At a Glance
Paying off debt is a liberating experience if you do it the right way. Consumers generally begin the process with an online search. Some of the debt payoff strategies they find are solid, like the debt snowball or debt avalanche. Others, despite sounding reasonable, should be avoided at all costs. We’ve compiled a list of these to help you make the right choice.
5 Dangerous Debt Payoff Strategies
Focusing strictly on a credit card payoff strategy, for example, is risky because it may take your focus off other debts that could become unmanageable if all your extra money is going to credit card debt. Some other strategies negatively impact your credit score, and still others extend the amount of time you’ll spend paying off debt rather than cutting it short. This is why it’s important to research the various debt payoff strategies before implementing any plan. The following information should help:
1. Debt settlement lower your credit score
Avoid debt settlement agencies that ask you to miss payments on your debt accounts. Every missed payment takes points off your credit score and your credit report will reflect that you settled and did not pay the full balance owed. Lenders will look at that when you apply for additional credit in the future. Debt settlement is not the best way to pay debt fast.
2. Debt Consolidation only solves half the problem
Taking out a debt consolidation loan to pay high-interest credit card debt is a financially responsible move, but it only solves half the problem. Excessive spending is what got you into trouble in the first place. If you don’t address that issue, you’ll quickly end up with credit card debt again, along with the monthly loan payments you’ll need to pay for the consolidation.
3. Emergency funds are for emergencies
The presence of extra cash in an emergency account often tempts consumers to use those funds to pay off debt. They justify it with the rationalization of replacing the money quickly once the debts are resolved. What happens if you have an emergency before that happens? Emergency funds are for emergencies. Leave that cash where it belongs.
4. Using a HELOC puts your home at risk
Defaulting or making late payments on credit cards will lower your credit score and make it difficult to qualify for new credit in the future. Defaulting on a HELOC could leave you homeless. It’s simply too risky, no matter what the interest rate is. Learn to compartmentalize your debt; anything related to your home should be kept separate.

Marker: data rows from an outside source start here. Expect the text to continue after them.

Simulation summary

1. Fe1 Te6 Ti3 (R$\bar{3}$): PBEsol (remark: without LO-TO splitting) highest optical phonon frequency at Γ 275 cm-1
2. Cu2 Mn1 Ni5 (I4/mmm): MACE-MPA-0 (machine-learned potential) (remark: without LO-TO splitting) highest optical phonon frequency at Γ 251 cm-1
3. I6 Sn1 Tl2 (Fm$\bar{3}$m): SevenNet-l3i5 (machine-learned potential) (remark: without LO-TO splitting) highest optical phonon frequency at Γ 145 cm-1
4. Mn4Si7 (P-4c2), +1.6% uniaxial strain along [001], other dimensions held: PBEsol (remark: without LO-TO splitting) highest optical phonon frequency at Γ 531 cm-1
5. TaCo4Al3 (P4/mmm): MACE-MPA-0 (machine-learned potential) (remark: without LO-TO splitting) highest optical phonon frequency at Γ 369 cm-1
6. ordered Rb$_{0.8}$K$_{0.2}$I (Immm): PBEsol (remark: without LO-TO splitting) highest optical phonon frequency at Γ 107 cm-1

5. 401(k) loans reduce your retirement prospects
Similar to what we just told you about HELOCs, 401(k) plans have a singular purpose. They are there for your retirement, not to borrow from for debt payments. Taking out a 401(k) loan may seem reasonable because you’re “borrowing” your own money. However, what you’re really doing is stealing from your older self and potentially putting yourself at risk of not being debt-free during retirement. You’ll need those funds in your golden years. Leave them alone.
The Bottom Line: Find Another Way to Pay off Your Debt
Sometimes you just need to make your monthly payments on time and stop using your credit cards. It’s the long road, but it’s the safest way to pay off debt and shortcuts come with negative consequences. Adding a few extra dollars to one account each month will help quicken the pace. That’s what the debt snowball and debt avalanche methods are all about. Either of these methods is a better and safer option than any of the dangerous debt payoff strategies on this list.